Designed by Ghanaian-British architect David Adjaye, the site contains a mosque oriented towards Mecca, a church that faces east to the rising sun and a synagogue that looks towards Jerusalem. No one place of worship dominates, they are all made from the same materials and share, of course, a design language. They are also surrounded by a raised-platform garden that – when it’s not 35C – acts as a realm where all faiths can congregate.
You navigate between the buildings via a cool central hallway. I began in the church where a vast starburst made from thousands of wood pieces shoots from the epic heights of the ceiling. A security guard on his break came in and found a place among the pews to kneel and pray, occasionally looking up at the ceiling, to God. In the synagogue, entered via a simple, perfect corridor, two Jewish men sat talking. But the mosque was perhaps most breathtaking because the dipping sun was at that very moment filtering through the mashrabiya screen and creating heavenly beams of light. A lone worshipper stood in one corner, his face patterned with lace-like shadows.

But what was also moving were the tiny and often incidental signs of generosity and kindness at play. A feral tabby cat was curled up asleep in the air-conditioned lobby. I bent down to take its picture and a security guard caught my eye and smiled – clearly, he’d taken the executive decision to allow an animal respite from the heat. In an internal garden, hanging from one of those frangipani trees, a bird feeder. There were pools of water where doves were quenching desert thirsts. Even the gift shop was a moment of gentle perfection.
The UAE commissioned the Abrahamic Family House – named after Abraham, who plays a key role in all three of these religions – to bring people of different faiths together, to focus on a shared humanity. To celebrate diversity and peaceful coexistence. Good on them. That’s also what made the Abrahamic Family House feel so enlightened, so special, because across the Persian Gulf rockets were screeching through the evening’s delicate skies, destined to kill and destroy.
But aside from faith and spirituality, the Abrahamic Family House is also testament to the power of architecture to move us, change us. While we were at the summit, I got talking to an architect who said that one of his professors had told him that his work would carry the potential to make people fall in love – or divorce (he joked that he might have been responsible for more of the latter). And it does have that power.

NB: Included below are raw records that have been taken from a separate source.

| compound | symmetry | method | result |
|---|---|---|---|
| tetragonal PuNi2Si2 | #139 | r²SCAN | V/N 15 Å3/atom |
| monoclinic Fe5O7 | #8 | r2SCAN+U | average Bader volume of Fe 7.8 Å^3; average Bader volume of O 11.2 Å^3 |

[r²SCAN with HSE06 band edges] tetragonal NaBH4 (space group P42/nmc), Si_B (remark: further charges may be stable): zero phonon line (hole capture at charge -1) = 5.15 eV, relaxation energy (hole capture at charge -1) = 1.44 eV, mean phonon energy (hole capture at charge -1) = 93 meV, lower bound on the Huang Rhys factor (hole capture at charge -1) = 15.5, classical barrier to nonradiative capture (hole capture at charge -1) = 2.40 eV, emission peak if radiative (hole capture at charge -1) = 3.71 eV
[r²SCAN] monoclinic Te2O5(102) surface (space group P21), TeO-terminated, with 3 O beneath: outer atoms move out from slab middle (Te) = 0.08 Å, outer atoms move out from slab middle (O) = 0.57 Å
[r²SCAN with HSE06 band edges] orthorhombic SrY2O4 (space group Cmcm): p type limit above valence band = 1.27 eV, n type limit below conduction band = -0.28 eV
[r²SCAN] triclinic NdCuW2O8(001) surface (space group P-1), terminated by half a plane of Cu, with O beneath: outer atoms move out from slab middle (Cu) = -0.54 Å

Computed values

compound	symmetry	case	method	result
GeGa₂S₄	I4̄m2, No. 119	-	DFT (PBE)	density of states N(E) averaged over approximately E_F ± 0.2 eV 0.218 states/eV per atom
WNbSSe₃	P3m1, No. 156	-	PBE+D3(BJ)	theoretical density 7.612 g/cc; avg. NN distance r_NN 2.521 Å; lattice parameter a 3.320 Å; lattice parameter c 12.47 Å; average distance from the Nb site to its 6 nearest neighbors 2.521 Å
ScPb2NbO6	Pmm2	-0.8% uniaxial strain along [010]	DFT (PBEsol)	volume per atom 13.6 Å^3/atom
ZnSeO₄	Pnma, No. 62	constrained to the ZnSO₄ lattice	HSE03	calculated minimum direct energy gap 4.021 eV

This is also why a summit about infrastructure turned out to be so interesting, because Abu Dhabi is trying to use architecture to create communities, to make the emirate not just liveable but loveable. They see and understand its potential to improve people’s health, its ability to help people live full lives in the face of physical challenges and to deliver the sublime.
PS. Team Monocle regrouped at Louvre Abu Dhabi, then headed to the 421 Arts Campus and ended up having pizza at Marmellata. So, I think my ungentlemanly behaviour was forgiven. Almost.